Class DriverAPINativeMethods.AsynchronousMemcpy_v2
Any host memory involved must be DMA'able (e.g., allocated with cuMemAllocHost). memcpy's done with these functions execute in parallel with the CPU and, if the hardware is available, may execute in parallel with the GPU. Asynchronous memcpy must be accompanied by appropriate stream synchronization.
Inheritance
Inherited Members
Namespace: ManagedCuda
Assembly: ManagedCuda.dll
Syntax
public static class AsynchronousMemcpy_v2
Methods
cuMemcpy2DAsync_v2(ref CUDAMemCpy2D, CUstream)
Perform a 2D memory copy according to the parameters specified in pCopy. See CUDAMemCpy2D.
cuMemcpy2DAsync_v2(ref CUDAMemCpy2D, CUstream) returns an error if any pitch is greater than the maximum allowed (memPitch).
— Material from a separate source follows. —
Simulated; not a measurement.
{"subject": "A step of wet etching: the Si–O bond of SiF₃–OH, attacked in water by H₃PO₄, with 3 further water molecules", "context": "The molecule can be a dissolved product of etching. The etchant is met in hot phosphoric acid. Clusters and etchants are crossed systematically, so this needn't be a workable etch, and one step's rate isn't a film's etch rate.", "cluster_smiles": "F[Si:1](F)(F)[OH:2]", "etchant_smiles": "[OH:3]P(O)(O)=O", "numbered_atoms": "1 is the centre, 2 leaves it, and 3 or an atom like it attacks. Protons on N, O, S and halogens are free to move, so the names are of the starting forms.", "total_charge": 0, "method": {"search": "A learned potential (OrbMol-v2), with a correction for the solvent that we fitted to DFT, searched at random for the complexes, intermediates and saddles, with protons passing directly or by way of the other molecules. It kept only paths on which the named etchant breaks the named bond, though a water may bind the centre too, and which leave the cluster's other bonds whole. So an attack by another of the molecules, on another bond or on a capping group may be faster. Most of that search ran on a quicker network that we taught to copy the potential, which then refined the lowest. All structures are closed shells, so no path by way of radicals, or of the solid's own electrons and holes, was searched.", "structures_and_vibrations": "B3LYP-D4 in PySCF, in a C-PCM continuum of water with SMD's radii (but at least 2 Å for metals), then converged the lowest candidates, followed each saddle downhill to both its ends by relaxations in short steps, and gave the vibrations, by differences of its forces. Its basis is def2-SVP on H to F, and def2-TZVP on heavier atoms without the main groups' f functions, with diffuse functions on N, chalcogens and halogens. Every structure, vibration and energy here is from DFT or beyond. B3LYP-D4 can misjudge two unlike saddles by 30 kJ/mol against ωB97M-V, so one that it passed over may be lower in that method.", "energies": "Final energies are single points by PySCF, in the def2-TZVPD basis with density fitting, in SMD's continuum of water at 25 °C, with SMD18's radii for Br and I and at least 2 Å for each metal. Elements past Kr have def2's scalar-relativistic core potentials, and there is no other relativity, no spin–orbit coupling and no counterpoise correction. The second continuum is C-PCM, with 1.2 times the van der Waals radii (1.32 Å for H, and at least 2.4 Å for metals) and no surface tensions. The values in a vacuum are on the same structures. There most ions with two or more negative charges don't bind their last electrons, which only the basis holds in. CCSD(T) is a composite estimate of its basis limit in a vacuum, with ωB97M-V's solvation energy added: Hartree–Fock in quadruple zeta, MP2's correlation extrapolated from triple and quadruple zeta (both by PySCF), and Psi4's DLPNO-CCSD(T) less its local MP2 in triple zeta, with its normal cut-offs, but for a tight one on pairs and looser ones on triples. The bases are jun-cc-pV(n+d)Z for H, B to F and Al to Cl, cc-pwCVnZ for the d block, and aug-cc-pwCVnZ less its highest diffuse shell for the heavier p block, with core potentials from Cu on. The d block's outer cores and the heavier p block's d shells are correlated, and other cores are frozen. On 14 small reactions of ours, the local approximation was 0.014 eV (0.6% of their mean size) from canonical CCSD(T) on average, and at most 0.04 eV (3%), and bound every complex a little too weakly.", "charges_and_bond_orders": "Charges, Wiberg's bond orders (both in intrinsic atomic orbitals) and frontier levels are ωB97M-V's in SMD. Atoms are numbered by their lines in that point's own structure, and angles are in degrees.", "free_energies": "A free energy adds to each method's energy the zero-point and thermal terms of a rigid rotor and harmonic oscillator, with Grimme's free-rotor entropy for soft modes, at 1 mol/L. Each state is the lowest arrangement that was found for it, with no symmetry number or entropy of conformers, so values are for one bond. Changes of conformer and of hydrogen bonds, the moves of protons away from an intermediate's centre or within the reactants' and products' complexes, and a metal's uptake of water are all taken to be fast.", "barriers_and_rates": "The barrier is the largest rise in free energy along the path, from the separate reactants, their complex, or any intermediate that is reached before that rise's top. B3LYP-D4, with estimated thermal terms, judges which minima off the path are so reached, and in a few cases in 1,000 a near tie there changes the barrier by 10 to 40 kJ/mol. Rates are Eyring's, with no tunnelling or recrossing. The continuum is that of pure water at 25 °C at every temperature, which is a rough stand-in 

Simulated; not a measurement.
{"formula": "MgZn7Se8", "space_group": "F-43m", "property": "a dopant's or impurity's charge states, levels and formation energy", "of": {"defect": "La on Mg's site"}, "series": ["Guests on Mg's site in MgZn7Se8 (F-43m)", "La on Mg's site in different crystals"], "results": {"r²SCAN": {"method": {"name": "r²SCAN supercell at one k-point, searched from several starting structures in PBEsol, corrected for its size, and set against HSE06's band edges, with the energies of the states that are stable or nearly so from a larger supercell of 128 atoms", "program": "VASP 6.6.1 for the supercells and the alignment of the band edges, and our DFT code for the host's permittivities, gap in HSE06 and competing phases, with our own scripts for the search, the relaxations and the size correction", "known_error": "As it's run here, 16 levels of single donors were 0.12 eV from measured ones on average, or 39% of their mean depth. It gave no value for 4 more, which may be the harder ones. The tests of the method as it's run here weren't blind: the calculation, and our rules for which values count, were refined after results on those cases had been seen, though nothing was fitted to them. With earlier builds and no larger supercell, a blind test missed our pass mark on 20 donors, whose depths were 0.15 eV from measured ones on average (75% of the mean depth). Formation energies were checked only for 8 interstitial 3d metals in Si, and were 0.43 eV (16%) from measured ones on average, and mostly too low.", "formation_energies": "They are VASP's, all raised by 0.03 eV, which is our DFT code's difference from it on single points at a charge of +1, each with its own elements. That is because VASP's PAW files here are lighter."}, "values": {"host_band_gap_in_HSE06_eV": 2.5, "stable_charges": [1, 0], "transition_levels": [{"charges": "+1/0", "rests_on": "a hydrogen-like model with r²SCAN's band mass", "above_valence_band_eV": 2.47, "below_conduction_band_eV": 0.02, "kind": "shallow donor"}], "formation_energy_with_fermi_level_at_valence_band_top_eV": {"+1": 0.41, "0": 2.88, "-1": 6.07}, "formation_energy_with_fermi_level_in_mid_gap_eV": 1.66, "growth_for_these_energies": {"favours_the_defect": "most", "chemical_potentials_from_elements_at_0_K_eV": {"La": -3.31, "Mg": -1.26}, "in_equilibrium_with": ["the phases into which the crystal would decompose, in its place", "solid LaZn₁₃ from the Materials Project", "solid ZnSe from the Materials Project", "solid MgSe from the Materials Project", "solid La₂Se₃ (structure by analogy)"]}}, "bader_charges": {"method": "Bader's partition of r²SCAN's density in our DFT code, on VASP's structures and spins, in units of e. They are usually much smaller than formal charges.", "by_the_cell's_charge": {"+1": {"guest": 1.82, "atom_that_it_replaces": 1.64, "nearest_neighbours": [{"element": "Se", "count": 4, "mean_charge": -0.94, "in_the_perfect_crystal": -1.04}]}}}, "second_code": {"method": "Our DFT code repeated the stable states in r²SCAN as single points on VASP's structures and spins, with its own PAW files and its own energies of the elements. It then searched each for a lower electronic state, with the spin free and the atoms held. The structures, the band edges, any change in a larger supercell and any hydrogen-like estimate are taken from the first calculation, so those aren't checked.", "formation_energy_from_the_elements_in_mid_gap": {"VASP_eV": -0.42, "dft_eV": -0.39, "difference_as_percent": 6.4}, "search_by_charge": {"+1": "It found no state more than 0.05 eV lower."}}}, "HSE06": {"method": {"name": "HSE06 supercell at one k-point, with the atoms relaxed from where r²SCAN left them after a search in PBEsol, and corrected for its size, with r²SCAN's changes of energy in a larger supercell of 128 atoms", "program": "Our DFT code, after the semilocal runs in VASP 6.6.1, with our own scripts for the search, the relaxations and the size correction", "known_error": "As it's run here, 19 levels of single donors were 0.10 eV from measured ones on average, or 32% of their mean depth. It gave no value for 1 more, which may be the harder ones. The tests of the method as it's run here weren't blind: the calculation, and our rules for which values count, were refined after results on those cases had been seen, though nothing was fitted to them. With an earlier build of VASP, no larger supercell and the atoms held, a blind test missed our pass mark on 20 donors, whose depths were 0.13 eV from measured ones on average (59% of the mean depth)."}, "values": {"host_band_gap_eV": 2.5, "stable_charges": [1, 0], "transition_levels": [{"charges": "+1/0", "rests_on": "a hydrogen-like model with r²SCAN's band mass", "above_valence_band_eV": 2.47, "below_conduction_band_eV": 0.02, "kind": "shallow donor"}]}}, "DD-RSH-CAM": {"method": {"name": "DD-RSH-CAM supercell at one k-point, with the atoms relaxed from where r²SCAN left them after a search in PBEsol, and corrected for its size, with r²SCAN's changes of energy in a larger supercell of 128 atoms", "program": "Our DFT code, after the semilocal runs in VASP 6.6.1, with our own scripts for the search, the relaxations and the size correction", "known_error": "As it's run here, 20 levels of single donors were 0.15 eV from measured ones on average, or 50% of their mean depth, and mostly too deep. The tests of the method as it's run here weren't blind: the calculation, and our rules for which values count, were refined after results on those cases had been seen, though nothing was fitted to them. With an earlier build of VASP, no larger supercell and the atoms held, a blind test missed our pass mark on 17 donors, whose depths were 0.19 eV from measured ones on average (79% of the mean depth)."}, "values": {"host_band_gap_eV": 3.2, "stable_charges": [1, 0], "transition_levels": [{"charges": "+1/0", "rests_on": "a hydrogen-like model with r²SCAN's band mass", "above_valence_band_eV": 3.18, "below_conduction_band_eV": 0.02, "kind": "shallow donor"}]}}}, "agreement": "The functionals r²SCAN, HSE06 and DD-RSH-CAM agree that this defect can turn positive (a donor level), and that it is stable at a charge of +1 and 0. A level counts here however deep it is, and needn't dope the crystal. The one level that can be compared is (+1/0): r²SCAN, HSE06 and DD-RSH-CAM make it shallow by the same hydrogen-like model, and differ by under 1% of the gap. These results aren't independent: the hybrids start from r²SCAN's structures and spins, or from each other's, and try no other charge, and r²SCAN takes HSE06's band edges.", "formation_energy_from_the_elements_in_mid_gap": {"about": "The guest comes from its element at 0 K, and any atom that it replaces returns to its own, so no compound limits their chemical potentials. The Fermi level is in the middle of HSE06's gap, and each method has its own lowest charge there. The elements have r²SCAN's structures and magnetic orders in each method, but for weak moments and moves worth under 0.05 eV, and any change that r²SCAN found in a larger supercell is added in each. Unless it's noted otherwise, the r²SCAN and rev-vdW-DF2 values are VASP's, shifted by our DFT code's difference from it on single points in r²SCAN. The HSE06 value comes from the same code and supercells as its levels, with no dispersion forces. The rev-vdW-DF2 value comes from single points in VASP on r²SCAN's structures and spins, at each charge within 0.5 eV of the lowest in r²SCAN. HSE06's and rev-vdW-DF2's formation energies haven't been checked against measurements. HSE06's value rests on elemental La, and a hybrid is poorly suited to a metal with partly filled d bands.", "r²SCAN": {"program": "VASP, shifted towards our DFT code", "charge": 1, "energy_eV": -0.39}, "HSE06": {"program": "our DFT code", "charge": 1, "energy_eV": -0.41, "by_charge_with_fermi_level_at_valence_band_top_eV": {"+1": -1.66}}, "rev-vdW-DF2": {"program": "VASP, shifted towards our DFT code", "charge": 1, "energy_eV": -0.16}, "agreement": {"on_the_sign": "they agree", "spread_eV": 0.25, "spread_as_percent_of_the_mean_size": 78}}, "explaining_quantities": {"about": "These are for the first supercell, and the charges that came out stable, except those whose energy is only an estimate. Each functional relaxes from the last one's structure, and stops once it's predicted to gain under 8 meV more, so distances may be a few hundredths of an Å off its own minimum, or still the last one's. One k-point can split bonds that should be equal, by as much as 6% for a soft centre in a narrow gap, and so a splitting of that size doesn't show a real distortion. A guest's move off its site may be false too. Of 364 states in cubic crystals that ended on their sites in r²SCAN in two other supercells, one with four k-points, 33 lie over 0.1 Å off in a cell like this one, and three by 0.3 to 0.9 Å. Orbitals are Kohn–Sham ones at the supercell's one k-point, which misses the band edges, and count from that functional's own valence-band top with no correction for the cell's charge, so they aren't transition levels. The nearest atoms needn't all be bonded.", "host_band_edges_on_r²SCAN's_structure_with_the_mean_potentials_aligned": {"r²SCAN": {"valence_band_top_eV": 0.0, "conduction_band_bottom_eV": 1.95}, "HSE06": {"valence_band_top_eV": -0.34, "conduction_band_bottom_eV": 2.16}}, "host_static_permittivity_in_r²SCAN_principal_values": [9.2, 9.2, 9.2], "r²SCAN": {"moments_and_shares": "within VASP's atomic spheres", "nearest_atoms_of_the_replaced_atom_Å": {"Se": [2.52, 2.52, 2.52, 2.52]}, "by_charge": {"+1": {"nearest_atoms_Å": {"Se": [2.79, 2.79, 2.79, 3.02]}, "guest_off_its_site_Å": 0.78, "largest_move_of_a_host_atom_Å":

cuMemAllocPitch_v2(ref CUdeviceptr, ref SizeT, SizeT, SizeT, UInt32) passes back pitches that always work with cuMemcpy2DAsync_v2(ref CUDAMemCpy2D, CUstream). On intra-device
memory copies (device <-> device, CUDA array <-> device, CUDA array <-> CUDA array), cuMemcpy2DAsync_v2(ref CUDAMemCpy2D, CUstream) may fail
for pitches not computed by cuMemAllocPitch_v2(ref CUdeviceptr, ref SizeT, SizeT, SizeT, UInt32). cuMemcpy2DUnaligned_v2(ref CUDAMemCpy2D) (not async!) does not have this restriction, but
may run significantly slower in the cases where cuMemcpy2DAsync_v2(ref CUDAMemCpy2D, CUstream) would have returned an error code.
Declaration
public static CUResult cuMemcpy2DAsync_v2(ref CUDAMemCpy2D pCopy, CUstream hStream)
Parameters
| Type | Name | Description |
|---|---|---|
| CUDAMemCpy2D | pCopy | Parameters for the memory copy |
| CUstream | hStream | Stream identifier |
Returns
| Type | Description |
|---|---|
| CUResult | CUDA Error Codes: Success, ErrorDeinitialized, ErrorNotInitialized,
ErrorInvalidContext, ErrorInvalidValue.
|
cuMemcpy3DAsync_v2(ref CUDAMemCpy3D, CUstream)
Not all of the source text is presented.